"The portable horse-powered treadmill invented in 1830 by Hiram and John Pitts of Winthrop, Maine, was coupled with a thresher, or "separator."A list of incorporation dates for U.S. firms producing steam traction engines is here. But in the U.S. grain belt, due to the roughness of rural roads, the scarcity and expense of delivering coal to power steam engines beyond the railroad lines, and the availability of inexpensive horses, the predominant form of the threshing machine through the 19th century remained the stationary, horse powered version. Only with the invention of liquid petroleum fuels in the early 20th century, and subsequently the internal combustion engines that ran on petroleum fuels, did the horse powered equipment fade away.

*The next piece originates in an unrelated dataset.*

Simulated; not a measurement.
{"formula": "NaLiMoBr6", "space_group": "P-31c", "property": "relaxed structure and formation energy", "method": {"name": "r²SCAN+U+rVV10 (U = 2.7 eV on Mo)", "program": "dft", "known_error": "On oxides and halides with a U in our tests, it missed measured formation enthalpies by 0.03 eV per atom and volumes by 2% on average. Its competing phases and elements may have used any of our builds. Put on one zero, their energies agreed within 0.13 meV per atom in nine of ten, but about one magnetic run in fifty ended in another state."}, "notes": ["A learned potential took the relaxation's first steps, and DFT finished it. No distortion of lower symmetry was looked for, except any that an order of spins or orbitals brings, so the crystal may be unstable against one.", "The hull is built from a list of measured and predicted phases of these elements, in the same method. Most of those were relaxed by a learned potential and then loosely by DFT, which in a few left the potential's cell as it was.", "The energies of the metals with a U, and of O₂, F₂ and Cl₂, each have a shift that is fitted to measured formation enthalpies.", "The formation energy is relative to bcc Na, bcc Li, Mo's fitted energy and solid Br₂.", "Our list of phases has no other structure of this formula, so none was compared.", "r²SCAN+U+rVV10 can choose the wrong magnetic order, or give one to a crystal that really has none."], "caution": "Some of these results are doubtful; see the notes after them.", "values": {"formation_energy_eV_per_atom": -1.128, "energy_above_hull_meV_per_atom": 56, "band_gap_eV": 0.32, "gap_is_direct": false, "least_direct_gap_eV": 0.56, "density_g_per_cm3": 4.11, "volume_Å3_per_atom": 27.2, "magnetic_order": "ferromagnetic", "kind_of_order_is_decided_in_this_method": true, "net_moment_μB_per_formula_unit": 2.0, "dimensions_of_bonding": 3, "is_polar": false, "nearest_neighbours_Å": {"Mo–Br": 2.56, "Li–Br": 2.69, "Na–Br": 2.91}, "neighbours": {"Na": "6 Br at 2.91 Å [NaBr₆ octahedron]", "Li": "6 Br at 2.69 Å [LiBr₆ octahedron, angles 82 to 93°]", "Mo": "6 Br at 2.56 Å [MoBr₆ octahedron]", "Br": "1 Mo at 2.56 Å, 1 Li at 2.69 Å and 1 Na at 2.91 Å"}, "shortest_distances_of_other_pairs_Å": {"Li–Mo": 3.89}, "lowest_mixture_of_other_formulas": [{"formula": "MoBr3", "space_group": "R-3", "share_of_atoms": 0.444, "formation_energy_eV_per_atom": -0.895, "structure_is_by_analogy": true}, {"formula": "LiBr", "space_group": "Fm-3m", "share_of_atoms": 0.222, "formation_energy_eV_per_atom": -1.736, "structure_is_from": "the Materials Project"}, {"formula": "NaBr", "space_group": "Fm-3m", "share_of_atoms": 0.222, "formation_energy_eV_per_atom": -1.8, "structure_is_from": "the Materials Project"}, {"formula": "Br2", "share_of_atoms": 0.111}], "energy_above_that_mixture_meV_per_atom": 56}, "structure": {"cell": {"a": 6.742, "c": 12.439}, "sites": [["Na", "2b", 0, 0, 0], ["Li", "2c", "1/3", "2/3", 0.25], ["Mo", "2d", "2/3", "1/3", 0.25], ["Br", "12i", 0.015, 0.3639, 0.6318]], "relaxed_in": "r²SCAN+U+rVV10 (U = 2.7 eV on Mo)", "before_relaxation": {"source": "a calculated one from the Alexandria database", "space_group": "P-31c", "cell": {"a": 6.847, "c": 12.904}, "sites": [["Na", "2b", 0, 0, 0], ["Li", "2c", "1/3", "2/3", 0.25], ["Mo", "2d", "2/3", "1/3", 0.25], ["Br", "12i", 0.0186, 0.37, 0.6357]]}}, "notes_on_the_results": {"notes": ["Through its 6 Br, Na shares corners with 6 Li and 6 Mo. Through its 6 Br, Li shares edges with 3 Mo, and corners with 6 Na. Through its 6 Br, Mo shares edges with 3 Li, and corners with 6 Na.", "Occupations of the d shells' natural orbitals, out of 1 for each spin, with U = 2.7 eV on Mo: Mo, majority 0.99 × 2, 0.47 × 2, 0.40 and minority 0.39 × 2, 0.17, 0.13 × 2.", "The electrons with a U may settle in several states, and this is the lowest that a search found in this cell.", "The band gap is indirect, from M to Γ. Both edges of the gap belong to the majority spin. The least direct gap within one spin lies at Γ.", "The gap in r²SCAN+U+rVV10 may be too narrow, but a U on Mo or W can also open a gap in a crystal that is really a metal."]}, "run_times": {"relaxation_and_ground_state": ["The learned potential PET-MAD, first guess at the structure, which DFT may not use (18 atoms): 11 s on 4 vCPUs (Intel Xeon).", "r²SCAN+U+rVV10 single point, 10 runs (18 atoms, spin-polarised): from 18 s (12 k-points, light settings) to 56 s (32 k-points) on 4 vCPUs (Intel Xeon), summing to 5.6 min.", "r²SCAN+U+rVV10 single point, 11 runs (spin-polarised): from 6 s (18 atoms, 48 k-points, light settings) to 64 s (36 atoms, 48 k-points, light settings) on 16 vCPUs, summing to 3.9 min.", "r²SCAN+U+rVV10 search for the lowest filling of the orbitals, 2 runs (18 atoms, 12 k-points, spin-polarised, light settings): 44 s to 4.0 min each on 4 vCPUs (Intel Xeon).", "r²SCAN+U+rVV10 relaxation (18 atoms, 48 k-points, spin-polarised, 5 steps): 21 s on 16 vCPUs (Intel Xeon).", "r²SCAN+U+rVV10 single point (18 atoms, 48 k-points, light settings): 36 s on 4 vCPUs (Intel Xeon).", "r²SCAN+U+rVV10 single point with band energies, 2 runs (18 atoms, 96 k-points, spin-polarised): 17 s (bands at 9 k-points) and 43 s (bands at 51 k-points) on 16 vCPUs (Intel Xeon).", "Together these used 2.1 vCPU-hours."]}}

It was certainly well after WWI that horse powered threshing crews ceased to roam the American Midwest, replaced by mechanical crews. The reason the stationary thresher crews needed so many hands, was that they were cutting wheat in the field, tying sheaves, and bringing the sheaves to the threshing machine. Once the internal combustion engine was available, it made sense to mechanize the whole process, and add cutters and conveyors, along the lines originally laid out by the earliest steam powered "combine harvesters" of the mid-19th century..
The horse-powered treadmill was later replaced by the traction engine tractor, which both transported the threshing machine from farm to farm, and when a destination was reached powered the thresher."
Not a woman in the county but hates the threshing machine. The dust, the din, the sustained exertion demanded to keep up with the steam tyrant, are distasteful to all women but the coarsest. I am not sure whether, at the present time, women are employed to feed the machine, but some years ago a woman had frequently to stand just above the whizzing wire drum, and feed from morning to night...posted by Abiezer at 4:09 AM on August 26, 2009
Steam engines don't work very well for small mobile applications. I have no doubt you've seen pictures of them, but I wonder if those were advertising pictures from the manufacturers?